◆ **Brief**: In the mailing-list message about dates, times and Datetime64, which library is said to have "a very nice wrapper around datetime64 arrays"?

◆ **Excerpted text**:
+ + +

[Numpy-discussion] Dates and times and Datetime64 (again)
Andreas Hilboll
lists at hilboll.de
Sat Apr 19 03:03:06 EDT 2014
On 14.04.2014 20:59, Chris Barker wrote:
> On Fri, Apr 11, 2014 at 4:58 PM, Stephan Hoyer <shoyer at gmail.com
> <mailto:shoyer at gmail.com>> wrote:
>
> On Fri, Apr 11, 2014 at 3:56 PM, Charles R Harris
> <charlesr.harris at gmail.com <mailto:charlesr.harris at gmail.com>> wrote:
>
> Are we in a position to start looking at implementation? If so,
> it would be useful to have a collection of test cases, i.e.,
> typical uses with specified results. That should also cover
> conversion from/(to?) datetime.datetime.
>
>
> yup -- tests are always good!
>
> Indeed, my personal wish-list for np.datetime64 is centered much
> more on robust conversion to/from native date objects, including
> comparison.
>
>
> A good use case.
>
>
> Here are some of my particular points of frustration (apologies for
> the thread jacking!):
> - NaT should have similar behavior to NaN when used for comparisons
> (i.e., comparisons should always be False).
>
>
> make sense.
>
>
> - You can't compare a datetime object to a datetime64 object.
>
>
> that would be nice to have.
>
>
> - datetime64 objects with high precision (e.g., ns) can't compare to
> datetime objects.
>
>
> That's a problem, but how do you think it should be handled? My thought
> is that it should round to microseconds, and then compare -- kind of
> like comparing float32 and float64...
>
>
> Pandas has a very nice wrapper around datetime64 arrays that solves
> most of these issues, but it would be nice to get much of that
> functionality in core numpy,
>
>
> yes -- it would -- but learning from pandas is certainly a good idea.
>
>
> from numpy import datetime64
> from datetime import datetime
>
> print np.datetime64('NaT') < np.datetime64('2011-01-01') # this
> should not to true
> print datetime(2010, 1, 1) < np.datetime64('2011-01-01') # raises
> exception
> print np.datetime64('2011-01-01T00:00', 'ns') > datetime(2010, 1, 1)
> # another exception
> print np.datetime64('2011-01-01T00:00') > datetime(2010, 1, 1) #
> finally something works!
>
>
> now to get them into proper unit tests....
As one further suggestion, I think it would be nice if doing arithmetic
using np.datetime64 and datetime.timedelta objects would work:
np.datetime64(2011,1,1) + datetime.timedelta(1) ==
np.datetime64(2011,1,2)
And of course, but this is probably in the loop anyways,
np.asarray([list_of_datetime.datetime_objects]) should work as expected.

+ + +

◆ **Records supplied**:
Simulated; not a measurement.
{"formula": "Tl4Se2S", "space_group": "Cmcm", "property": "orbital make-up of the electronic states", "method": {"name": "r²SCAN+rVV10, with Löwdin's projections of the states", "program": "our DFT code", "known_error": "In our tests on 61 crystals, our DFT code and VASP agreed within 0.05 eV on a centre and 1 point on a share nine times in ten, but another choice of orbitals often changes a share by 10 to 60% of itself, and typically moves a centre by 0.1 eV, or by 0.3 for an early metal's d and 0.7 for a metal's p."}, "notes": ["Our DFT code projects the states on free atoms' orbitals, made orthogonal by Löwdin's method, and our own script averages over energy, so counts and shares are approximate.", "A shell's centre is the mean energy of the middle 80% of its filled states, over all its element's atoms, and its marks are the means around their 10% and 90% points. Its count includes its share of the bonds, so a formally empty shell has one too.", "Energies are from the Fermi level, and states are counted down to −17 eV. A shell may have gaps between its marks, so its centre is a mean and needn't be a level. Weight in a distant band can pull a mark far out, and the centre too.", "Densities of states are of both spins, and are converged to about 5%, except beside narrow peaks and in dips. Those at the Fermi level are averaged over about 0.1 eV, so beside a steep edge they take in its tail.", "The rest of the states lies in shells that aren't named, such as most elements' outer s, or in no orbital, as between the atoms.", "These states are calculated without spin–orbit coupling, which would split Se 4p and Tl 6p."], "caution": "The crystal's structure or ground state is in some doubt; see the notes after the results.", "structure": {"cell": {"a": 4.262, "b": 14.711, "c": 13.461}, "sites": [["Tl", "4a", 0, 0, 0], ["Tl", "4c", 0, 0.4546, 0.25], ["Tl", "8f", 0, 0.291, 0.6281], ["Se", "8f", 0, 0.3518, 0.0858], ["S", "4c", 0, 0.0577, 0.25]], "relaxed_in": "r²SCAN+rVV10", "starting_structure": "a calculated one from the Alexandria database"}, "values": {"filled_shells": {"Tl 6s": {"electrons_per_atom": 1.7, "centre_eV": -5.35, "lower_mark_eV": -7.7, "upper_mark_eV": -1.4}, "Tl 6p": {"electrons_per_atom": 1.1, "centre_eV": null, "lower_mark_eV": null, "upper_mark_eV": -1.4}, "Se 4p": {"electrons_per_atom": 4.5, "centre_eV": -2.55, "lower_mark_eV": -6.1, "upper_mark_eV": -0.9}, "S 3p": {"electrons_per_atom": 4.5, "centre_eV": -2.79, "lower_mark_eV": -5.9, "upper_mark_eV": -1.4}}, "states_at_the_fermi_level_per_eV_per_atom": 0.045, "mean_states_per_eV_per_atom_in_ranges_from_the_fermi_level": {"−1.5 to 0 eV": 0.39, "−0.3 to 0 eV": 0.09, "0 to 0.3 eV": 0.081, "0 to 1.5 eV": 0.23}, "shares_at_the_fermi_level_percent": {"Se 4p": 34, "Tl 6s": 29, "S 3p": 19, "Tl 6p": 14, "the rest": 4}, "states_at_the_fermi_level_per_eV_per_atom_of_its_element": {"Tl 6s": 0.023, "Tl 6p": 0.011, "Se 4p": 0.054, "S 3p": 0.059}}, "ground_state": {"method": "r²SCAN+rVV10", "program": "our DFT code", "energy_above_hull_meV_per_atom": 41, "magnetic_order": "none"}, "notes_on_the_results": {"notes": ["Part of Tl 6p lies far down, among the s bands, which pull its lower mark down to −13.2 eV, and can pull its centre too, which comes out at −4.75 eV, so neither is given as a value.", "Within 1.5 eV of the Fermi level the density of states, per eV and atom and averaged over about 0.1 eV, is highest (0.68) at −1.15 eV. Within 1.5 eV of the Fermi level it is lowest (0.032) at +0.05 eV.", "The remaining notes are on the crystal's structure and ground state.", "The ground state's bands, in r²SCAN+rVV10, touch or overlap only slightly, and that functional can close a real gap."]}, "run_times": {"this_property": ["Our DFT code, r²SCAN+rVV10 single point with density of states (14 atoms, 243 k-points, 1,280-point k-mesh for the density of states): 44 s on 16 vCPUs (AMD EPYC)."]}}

+ + +

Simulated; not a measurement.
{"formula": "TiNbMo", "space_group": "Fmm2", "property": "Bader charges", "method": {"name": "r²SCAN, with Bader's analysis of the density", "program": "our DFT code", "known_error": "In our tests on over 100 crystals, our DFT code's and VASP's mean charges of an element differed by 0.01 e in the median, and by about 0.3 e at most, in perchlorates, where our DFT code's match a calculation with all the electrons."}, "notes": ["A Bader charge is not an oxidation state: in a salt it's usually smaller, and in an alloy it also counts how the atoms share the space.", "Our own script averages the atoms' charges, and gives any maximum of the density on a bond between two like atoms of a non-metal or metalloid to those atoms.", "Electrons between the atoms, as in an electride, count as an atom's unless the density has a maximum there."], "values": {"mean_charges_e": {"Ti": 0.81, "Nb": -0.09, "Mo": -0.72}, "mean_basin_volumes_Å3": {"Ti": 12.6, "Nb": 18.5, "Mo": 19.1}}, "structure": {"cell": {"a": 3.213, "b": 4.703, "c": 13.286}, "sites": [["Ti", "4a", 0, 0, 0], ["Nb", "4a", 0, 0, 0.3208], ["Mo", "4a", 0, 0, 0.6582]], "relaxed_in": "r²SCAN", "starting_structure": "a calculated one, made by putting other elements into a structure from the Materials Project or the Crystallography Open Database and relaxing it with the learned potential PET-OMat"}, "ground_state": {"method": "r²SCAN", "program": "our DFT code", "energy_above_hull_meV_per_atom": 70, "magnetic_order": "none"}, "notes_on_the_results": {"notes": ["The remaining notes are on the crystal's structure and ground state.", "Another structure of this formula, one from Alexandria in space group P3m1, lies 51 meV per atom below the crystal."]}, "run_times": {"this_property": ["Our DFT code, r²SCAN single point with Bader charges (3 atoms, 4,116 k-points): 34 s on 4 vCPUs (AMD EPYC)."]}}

+ + +

◆ **Your solution**: Pandas